(Page excerpt)
I’m sorry; that was a terrible pun. And I didn’t really quit drinking coffee, but I did break the addiction cycle. This whole time—two years in January—that I’ve been radically changing the way I eat and improving my health, I vacillated between justifying my caffeine consumption and recognizing that it was important to decrease it. I knew it was contributing to sleeping troubles, anxiety, gastrointestinal upset, dehydration, and urinary tract problems. So I cut back to one cup per day, which shortly went back up to two, and sometimes three. I limited myself to no coffee after noon, but I would “sneak” post-lunch cups. (Sneak? Who was watching? Me?)

Finally, the universe—or a conflation of events—intervened, just like when I quit smoking. (That’s another story.) A couple months ago, I had been back to drinking two (big) cups of coffee a day, forgetting to drink water, under tons of stress at work. I showed up to help at my friend’s shop where a crew of volunteers was laying down flooring, using industrial-strength glue. I gladly accepted a big cup of coffee (my third that morning), and then spent two hours gluing flooring in the bathroom. With the door closed. No water + too much caffeine + glue, and I ended up with one of the worst headaches I’ve ever had. I’ve never had a migraine, and I don’t think this felt like one, but my face hurt, just moving hurt, and I was so nauseous that every bump in the car on the way home felt like a pot hole. I could barely make it upstairs, where I fell face-first into bed and slept for a few hours. I woke up, took an Aleve and chugged water, and fell asleep again.

(Directions)
List every health problem that, according to the text about cutting back on coffee, the writer knew caffeine was contributing to.

(Dataset section)
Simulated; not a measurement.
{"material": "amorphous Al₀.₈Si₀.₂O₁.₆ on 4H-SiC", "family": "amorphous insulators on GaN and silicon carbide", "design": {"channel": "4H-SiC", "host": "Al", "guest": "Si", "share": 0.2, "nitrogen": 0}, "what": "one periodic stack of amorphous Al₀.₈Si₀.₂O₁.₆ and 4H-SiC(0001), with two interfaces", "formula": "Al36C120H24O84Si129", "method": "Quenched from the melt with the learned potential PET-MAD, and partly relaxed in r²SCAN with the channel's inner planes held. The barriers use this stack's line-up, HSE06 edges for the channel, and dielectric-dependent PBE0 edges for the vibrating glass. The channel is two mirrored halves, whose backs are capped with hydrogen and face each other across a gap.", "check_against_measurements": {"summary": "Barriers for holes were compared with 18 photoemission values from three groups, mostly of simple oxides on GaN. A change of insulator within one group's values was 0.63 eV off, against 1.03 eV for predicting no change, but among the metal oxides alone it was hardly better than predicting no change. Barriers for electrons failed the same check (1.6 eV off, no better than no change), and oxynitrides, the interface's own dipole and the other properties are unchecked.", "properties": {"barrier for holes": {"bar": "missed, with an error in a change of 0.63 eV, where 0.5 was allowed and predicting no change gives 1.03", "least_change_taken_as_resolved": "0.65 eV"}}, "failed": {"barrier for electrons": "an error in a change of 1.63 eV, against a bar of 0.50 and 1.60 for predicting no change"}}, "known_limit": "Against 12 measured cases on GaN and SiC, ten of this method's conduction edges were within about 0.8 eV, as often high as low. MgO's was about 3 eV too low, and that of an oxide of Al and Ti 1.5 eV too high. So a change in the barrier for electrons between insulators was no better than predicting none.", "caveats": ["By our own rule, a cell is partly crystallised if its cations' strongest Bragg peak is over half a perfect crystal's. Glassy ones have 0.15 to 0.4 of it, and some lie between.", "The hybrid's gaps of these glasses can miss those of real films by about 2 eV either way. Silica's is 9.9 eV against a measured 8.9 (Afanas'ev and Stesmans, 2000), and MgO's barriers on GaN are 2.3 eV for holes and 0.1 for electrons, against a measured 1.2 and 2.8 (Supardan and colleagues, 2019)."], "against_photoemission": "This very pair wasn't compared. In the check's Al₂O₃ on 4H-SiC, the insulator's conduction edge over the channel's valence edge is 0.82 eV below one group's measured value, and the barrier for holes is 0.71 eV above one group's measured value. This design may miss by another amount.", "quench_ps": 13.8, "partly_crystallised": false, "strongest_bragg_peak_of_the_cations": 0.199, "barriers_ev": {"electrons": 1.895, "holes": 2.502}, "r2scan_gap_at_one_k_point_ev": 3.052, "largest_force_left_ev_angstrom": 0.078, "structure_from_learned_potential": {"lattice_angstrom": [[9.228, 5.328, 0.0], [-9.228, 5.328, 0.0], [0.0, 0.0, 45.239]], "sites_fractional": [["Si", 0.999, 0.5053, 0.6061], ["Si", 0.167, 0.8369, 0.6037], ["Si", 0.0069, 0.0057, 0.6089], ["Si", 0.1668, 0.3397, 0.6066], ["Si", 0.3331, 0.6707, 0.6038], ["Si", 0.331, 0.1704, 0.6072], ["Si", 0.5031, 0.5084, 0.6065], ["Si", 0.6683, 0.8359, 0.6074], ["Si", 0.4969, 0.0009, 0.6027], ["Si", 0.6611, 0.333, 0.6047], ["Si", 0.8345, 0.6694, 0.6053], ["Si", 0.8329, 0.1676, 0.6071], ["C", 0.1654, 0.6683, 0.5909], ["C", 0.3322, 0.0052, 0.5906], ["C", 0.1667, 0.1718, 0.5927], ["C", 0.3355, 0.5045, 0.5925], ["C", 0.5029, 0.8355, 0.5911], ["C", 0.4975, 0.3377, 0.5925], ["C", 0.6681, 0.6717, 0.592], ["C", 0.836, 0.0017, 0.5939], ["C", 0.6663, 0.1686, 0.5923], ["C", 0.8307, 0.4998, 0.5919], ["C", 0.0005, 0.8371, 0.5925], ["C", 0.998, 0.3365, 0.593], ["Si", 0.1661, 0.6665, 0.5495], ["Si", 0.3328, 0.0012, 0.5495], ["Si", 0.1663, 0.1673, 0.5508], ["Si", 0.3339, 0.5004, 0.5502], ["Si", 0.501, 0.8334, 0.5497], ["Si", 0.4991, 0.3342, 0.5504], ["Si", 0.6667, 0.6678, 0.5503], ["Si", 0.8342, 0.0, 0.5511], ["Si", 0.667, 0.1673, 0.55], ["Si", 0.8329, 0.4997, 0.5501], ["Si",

(Exercise output)
- Sleeping troubles
- Anxiety
- Gastrointestinal upset
- Dehydration
- Urinary tract problems